Even Zoom meetings can be a thin place

I was in a Zoom meeting with our team of affordable housing activists and we were in a tense situation, the ever-present dialogue between how radical and gradual our proposals should be, not uncommon for passionate activists, but we had gotten through it. I actually got to practice some pastoral skill in helping bring some peace and humor to our dialogue. At the end of our meeting, our loving organizer asked us: How do you endure difficulty? How do you survive in the face of despair?

It’s a great question for 2020, which has been a horrible year, and that’s putting it lightly. And it was a great moment for me to share about my faith. I told them that we were all especially attuned to suffering and even discouragement. That we feel these things because we love, because we have compassion, because we want justice. If you feel good during this time, you might be missing the suffering. In our faith tradition, we fast in order to practice suffering, and that prepares us for our moments of captivity and our moments of crucifixion, even. Learning how to suffer is learning how to endure.

But I also told them that God was with us and that faith in God gave me hope. But I have to admit that sharing about my faith in a group of secular activists (they aren’t hostile to faith, but that isn’t their main thing) can be daunting, but it was actually a blessing to them. It reminded me that people need hope, and even metaphysical hope in difficult times. And when we can ground our hope in reality—like when our faith helps us fight for affordable housing—heaven and earth kiss in a way that I think spawns more faith.

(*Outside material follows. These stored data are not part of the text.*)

Relaxed point defects in NdBN3H3 (P63/m)

Each is one defect in a periodic cell, named by the atoms that it adds and removes. Nearby atoms may have rearranged, and its site needn't be the most stable one. Unless it was free, the lattice is the bulk crystal's, which may come from another functional.

One N vacancy (B16H48N47Nd16, charge +1), relaxed in r2SCAN:
127
Lattice="-5.3491 -9.2648 0 -10.6981 0 0 0 0 -13.9862" pbc="T T T"
Nd -10.98 -9.223 -13.931
Nd -8.297 -4.772 -13.905
H -8.404 -8.754 -12.637
H -4.205 -2.809 -12.619
H -11.467 -2.162 -12.644
H -14.136 -6.911 -12.462
N -3.896 -5.998 -12.494
H -5.745 -4.194 -12.527
B -2.678 -1.48 -12.482
N -1.226 -1.247 -12.522
N -3.589 -0.345 -12.454
N -3.195 -2.852 -12.444
B -5.311 -6.131 -12.346
N -6.25 -5.056 -12.287
H -9.642 -2.791 -12.299
H -5.8 -7.286 -12.235
N -8.627 -2.851 -12.176
N -8.908 -0.32 -12.18
N -11.25 -7.508 -12.114
N -11.565 -4.994 -12.108
B -8.035 -1.511 -12.116
H -12.261 -7.432 -11.97
B -10.681 -6.165 -12.025
H -6.136 -2.263 -12.008
N -6.592 -1.345 -11.983
H -13.707 -8.771 -11.892
N -9.236 -5.973 -11.899
H -11.03 -4.155 -11.86
H -8.752 -6.874 -11.82
Nd -2.879 -4.526 -10.569
Nd -7.86 -4.492 -10.386
Nd -10.72 -0.506 -10.401
Nd -5.063 -0.006 -10.44
H -4.613 -7.12 -9.298
N -14.836 -8.013 -9.126
H -11.848 -6.467 -9.106
H -7.618 -0.504 -9.139
B -13.39 -7.77 -9.022
N -12.864 -6.402 -8.978
H -10.356 -5.128 -9.014
N -12.094 -3.248 -8.994
N -12.468 -8.901 -8.92
N -7.11 -8.909 -8.851
H -6.389 -6.453 -8.873
H -1.861 -2.359 -8.785
B -7.978 -7.73 -8.704
N -7.403 -6.386 -8.747
N -9.809 -4.317 -8.709
B -10.661 -3.136 -8.714
N -4.434 -4.263 -8.611
N -4.782 -1.755 -8.635
H -2.323 -0.469 -8.618
N -9.419 -7.913 -8.507
H -9.874 -6.995 -8.477
B -5.334 -3.109 -8.542
N -10.085 -1.809 -8.484
H -3.769 -1.819 -8.492
H -4.952 -5.12 -8.388
N -6.782 -3.302 -8.423
H -7.221 -2.379 -8.341
H -9.089 -1.885 -8.262
Nd -13.113 -4.753 -7.066
Nd -5.21 -8.991 -7.019
Nd -10.929 -9.255 -6.946
Nd -8.134 -4.82 -6.884
H -11.453 -2.215 -5.81
H -8.391 -8.806 -5.6
H -4.235 -2.823 -5.641
N -1.229 -1.328 -5.614
N -3.903 -6.065 -5.516
H -5.634 -4.179 -5.486
N -3.224 -2.906 -5.491
B -2.671 -1.548 -5.504
H -14.147 -6.978 -5.417
N -3.565 -0.392 -5.363
B -5.343 -6.193 -5.282
H -9.601 -2.872 -5.332
N -8.581 -2.913 -5.251
N -11.251 -7.494 -5.175
N -6.175 -4.996 -5.192
B -8.05 -1.554 -5.159
N -8.95 -0.392 -5.204
N -5.954 -7.515 -5.14
H -12.267 -7.446 -5.051
N -11.616 -4.992 -5.057
H -6.964 -7.406 -5.01
B -10.707 -6.14 -5.032
H -6.132 -2.253 -5.028
N -6.605 -1.343 -5.015
H -13.757 -8.838 -4.91
N -9.256 -5.956 -4.906
H -8.832 -6.886 -4.817
H -11.107 -4.14 -4.8
Nd -3.007 -4.57 -3.594
Nd -0.273 -0.187 -3.588
Nd -10.501 -9.263 -3.44
Nd -7.854 -4.467 -3.395
H -4.672 -7.026 -2.241
H -7.72 -0.45 -2.191
N -14.902 -7.923 -2.077
H -11.884 -6.438 -2.108
H -10.436 -5.075 -2.11
B -13.454 -7.715 -1.994
N -12.893 -6.36 -1.952
N -12.203 -3.213 -2.023
H -1.956 -2.293 -1.986
N -12.556 -8.873 -1.909
N -9.907 -4.263 -1.781
B -10.759 -3.082 -1.847
H -6.479 -6.407 -1.72
N -7.501 -6.349 -1.703
H -9.125 -1.855 -1.729
N -10.144 -1.751 -1.714
N -7.165 -8.874 -1.634
B -8.055 -7.701 -1.616
H -9.964 -6.969 -1.554
N -4.499 -4.245 -1.571
N -4.852 -1.737 -1.643
N -9.506 -7.886 -1.514
B -5.4 -3.09 -1.516
H -3.836 -1.794 -1.524
N -6.85 -3.278 -1.375
H -5.012 -5.091 -1.304
H -7.279 -2.353 -1.261
H -2.38 -0.416 -1.343
Nd -15.812 -9.237 -0.151
Nd -13.104 -4.649 -0.115

One H vacancy (B16H47N48Nd16, charge -1), relaxed in r2SCAN:
127
Lattice="-5.3491 -9.2648 0 -10.6981 0 0 0 0 -13.9862" pbc="T T T"
Nd -11.181 -9.203 -13.893
Nd -8.106 -4.906 -13.877
H -8.505 -8.783 -12.785
H -9.59 -2.85 -12.635
N -8.86 -0.362 -12.571
H -14.146 -6.912 -12.46
H -4.227 -2.818 -12.464
H -11.494 -2.179 -12.477
N -1.255 -1.26 -12.486
N -3.654 -0.375 -12.524
N -3.889 -5.983 -12.423
B -2.701 -1.481 -12.437
B -5.334 -6.169 -12.254
H -5.676 -4.16 -12.311
N -8.611 -2.912 -12.335
N -3.222 -2.853 -12.265
B -8.055 -1.528 -12.308
N -5.89 -7.516 -12.243
N -6.218 -5.003 -12.101
N -11.253 -7.534 -12.02
H -6.89 -7.505 -12.03
B -10.707 -6.18 -11.957
N -11.601 -5.017 -11.993
H -6.16 -2.33 -12.029
N -6.607 -1.408 -11.987
H -12.268 -7.528 -11.876
N -9.256 -5.973 -11.892
H -8.8 -6.881 -11.751
H -11.053 -4.173 -11.8
Nd -10.424 -0.14 -10.737
Nd -2.925 -4.628 -10.497
Nd -5.068 -0.116 -10.466
Nd -7.983 -4.35 -10.399
H -6.435 -6.421 -9.17
H -1.842 -2.357 -9.071
H -7.616 -0.463 -9.125
N -7.087 -8.883 -8.985
H -11.752 -6.424 -8.993
N -12.424 -8.88 -8.941
N -14.759 -7.898 -8.947
B -13.311 -7.719 -8.898
H -4.523 -6.984 -8.948
N -7.417 -6.367 -8.882
N -12.11 -3.278 -8.945
H -2.294 -0.473 -8.894
B -7.967 -7.726 -8.823
N -12.75 -6.371 -8.777
B -10.669 -3.103 -8.758
N -10.064 -1.77 -8.778
H -10.362 -5.123 -8.717
N -9.405 -7.915 -8.572
H -9.866 -7.003 -8.645
N -9.812 -4.277 -8.545
N -4.41 -4.263 -8.468
B -5.311 -3.109 -8.464
H -9.073 -1.861 -8.533
N -4.767 -1.752 -8.531
N -6.762 -3.308 -8.421
H -4.95 -5.107 -8.257
H -7.205 -2.396 -8.27

Sr 7.416 12.827 12.396
Ba 3.703 14.949 12.417
As 1.27 10.725 14.431
As 4.975 12.766 14.428
As 1.19 2.116 14.476
As 4.958 4.29 14.47
As 1.259 6.361 14.471
As 8.648 6.365 14.47
As 4.893 8.551 14.47
As 8.677 10.718 14.463
As 8.603 14.97 14.471
Mg 2.478 4.221 15.313
Mg 6.162 6.428 15.301
Mg 2.433 8.547 15.296
Mg 9.846 8.529 15.309
Mg 6.205 10.668 15.302
Mg 9.882 12.853 15.3
Mg 6.142 14.918 15.303
Mg 9.918 17.084 15.297
Mg 2.512 12.841 15.351

Cu in place of one Ba atom (As18Ba8Cu19Mg18P18Sr18, charge -1), relaxed in r2SCAN:
99
Lattice="11.1059 6.412 0 0 12.824 0 0 0 16.2532" pbc="T T T"
Mg 1.232 2.106 0.942
Mg 1.258 6.418 0.944
Mg 8.614 10.702 0.942
Mg 4.936 4.29 0.968
Mg 8.653 6.408 0.968
Mg 4.913 8.561 0.968
Mg 1.254 10.697 0.966
Mg 4.937 12.799 0.968
Mg 8.624 14.955 0.97
As 2.442 4.259 1.802
As 6.154 6.455 1.801
As 2.445 8.523 1.79
As 9.881 8.578 1.8
As 6.199 10.68 1.786
As 2.458 12.848 1.787
As 9.888 12.802 1.803
As 6.139 14.926 1.802
As 9.918 17.092 1.8
Cu 0 4.278 2.077
Ba 7.407 17.085 3.845
Sr 0.011 0.086 3.886
Sr 3.618 2.164 3.867
Sr 3.62 6.378 3.887
Sr 0.005 8.458 3.866
Sr 7.469 8.602 3.865
Ba 3.71 10.679 3.864
Sr 7.471 12.769 3.887
Cu 2.368 4.254 5.938
Cu 9.899 8.637 5.942
Cu 9.936 12.741 5.938
P 1.258 2.138 6.037
P 4.9 4.238 5.962
P 1.211 6.424 6.028
Cu 6.186 6.447 5.96
P 8.625 6.442 5.958
Cu 2.412 8.528 5.998
P 4.972 8.541 5.989
P 1.212 10.649 5.984
Cu 6.208 10.648 6
P 8.628 10.652 6.029
P 4.916 12.848 5.99
Cu 2.477 12.869 6
P 8.679 14.938 5.969
Cu 6.121 14.952 5.961
Cu 9.897 17.056 5.961

Relaxed surfaces of BiScS2 (C2/c)

Miller indices refer to the conventional cell with roughly a = 17.0 Å, b = 3.7 Å, c = 6.4 Å, beta = 97.2°. A slab's termination, or an adsorbate's site, needn't be the most stable one. Unless it was free, the lattice is the bulk crystal's, which may come from another functional.

A (10-1) slab (6 Bi, 12 S and 6 Sc atoms), relaxed in RPBE:
24
Lattice="3.7418 0 0 0 17.522 0 0 0 22.6064" pbc="T T F"
S 0.914 5.68 7.319
S 0.957 14.441 7.319
Sc 2.801 4.254 8.34
Sc 2.812 13.015 8.34
Bi 0.807 8.133 8.354
Bi 1.064 16.894 8.354
S 0.94 2.524 8.754
S 0.931 11.285 8.754
S 2.813 4.86 10.753
S 2.799 13.621 10.753
Sc 0.935 3.176 11.303
Bi 3.184 7.556 11.303
Sc 0.935 11.937 11.303
Bi 2.428 16.317 11.303
S 2.799 1.492 11.853
S 2.813 10.253 11.853
S 0.931 3.828 13.852
S 0.94 12.589 13.852
Sc 2.812 2.098 14.266
Bi 0.807 6.98 14.252
Sc 2.801 10.859 14.266
Bi 1.064 15.741 14.252
S 0.957 0.672 15.287
S 0.914 9.433 15.287

A (10-1) slab with C added as an adsorbate (12 Bi, 1 C, 24 S and 12 Sc atoms), relaxed in RPBE with the first 28 atoms held:
49
Lattice="7.4837 0 0 0 17.522 0 0 0 22.6064" pbc="T T F"
S 0.914 5.68 6.069
S 4.655 5.68 6.069
S 0.957 14.441 6.069
S 4.699 14.441 6.069
Sc 2.801 4.254 7.09
Sc 6.543 4.254 7.09
Bi 0.807 8.133 7.104
Bi 4.549 8.133 7.104
Sc 2.812 13.015 7.09
Sc 6.553 13.015 7.09
Bi 1.064 16.894 7.104
Bi 4.806 16.894 7.104
S 0.94 2.524 7.504
S 4.682 2.524 7.504
S 0.931 11.285 7.504
S 4.673 11.285 7.504
S 2.813 4.86 9.503
S 6.555 4.86 9.503
S 2.799 13.621 9.503
S 6.541 13.621 9.503
Sc 0.935 3.176 10.053
Sc 4.677 3.176 10.053
Bi 3.184 7.556 10.053
Bi 6.926 7.556 10.053
Sc 0.935 11.937 10.053
Sc 4.677 11.937 10.053
Bi 2.428 16.317 10.053
Bi 6.17 16.317 10.053
S 2.809 10.242 10.596
S 6.548 10.239 10.581
S 2.797 1.549 10.669
S 6.533 1.495 10.676
C 2.46 15.83 12.251
S 0.877 3.913 12.567
S 4.657 3.923 12.6
S 0.91 12.53 12.601
S 4.657 12.555 12.589
Sc 2.772 10.848 13.017
Sc 6.53 10.851 13.008
Sc 2.779 2.235 13.081
Sc 6.493 2.194 13.094
Bi 0.448 6.969 13.065
Bi 4.762 7.031 13.084
Bi 4.486 15.855 13.076
Bi 0.688 16.048 13.422
S 0.866 9.398 14.055
S 4.654 9.47 14.119
S 4.621 0.838 14.153
S 0.899 1.018 14.367

A (10-1) slab with C added as an adsorbate (12 Bi, 1 C, 24 S and 12 Sc atoms), relaxed in RPBE with the first 28 atoms held:
49
Lattice="7.4837 0 0 0 17.522 0 0 0 22.6064" pbc="T T F"
S 0.914 5.68 6.069
S 4.655 5.68 6.069
S 0.957 14.441 6.069
S 4.699 14.441 6.069
Sc 2.801 4.254 7.09
Sc 6.543 4.254 7.09
Bi 0.807 8.133 7.104
Bi 4.549 8.133 7.104
Sc 2.812 13.015 7.09
Sc 6.553 13.015 7.09
Bi 1.064 16.894 7.104
Bi 4.806 16.894 7.104
S 0.94 2.524 7.504
S 4.682 2.524 7.504
S 0.931 11.285 7.504
S 4.673 11.285 7.504
S 2.813 4.86 9.503
S 6.555 4.86 9.503
S 2.799 13.621 9.503
S 6.541 13.621 9.503
Sc 0.935 3.176 10.053
Sc 4.677 3.176 10.053
Bi 3.184 7.556 10.053
Bi 6.926 7.556 10.053
Sc 0.935 11.937 10.053
Sc 4.677 11.937 10.053
Bi 2.428 16.317 10.053
Bi 6.17 16.317 10.053
S 2.807 1.485 10.592
S 6.543 1.479 10.587
S 2.823 10.249 10.628
S 6.543 10.252 10.61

And I will be honest, my utterance to the team also grew my faith. Not just because it comforted me that this generally secular group wasn’t hostile toward my response, but also because speaking it out loud made a difference. Saying the words matter. Praying out loud, singing out loud, speaking something into existence makes it more manifest.

The beauty of the “thin place” created in that Zoom meeting, that is a place where heaven and earth meet, is that it wonderfully expresses our faith. We connect the immanent with the transcendent. The material with the immaterial. The physical with the metaphysical. This marriage that makes our faith both tangible and transformational.

For Christians, this marriage is found in no better place than in Jesus, who was God, but also human. And who endured suffering as a model for all of us, even to the point of dying on the cross. God sent Godself to the world and died. And when God resurrected, what followed, was a beautiful egalitarian community full of God’s spirit. That’s the church. Full of something more than they are, and ready to do something greater than they are, but also tangible, material, and real. And though the struggle is painful, just like the fight for affordable housing can be, in order to achieve material results, we may need to look for metaphysical hope to endure the journey.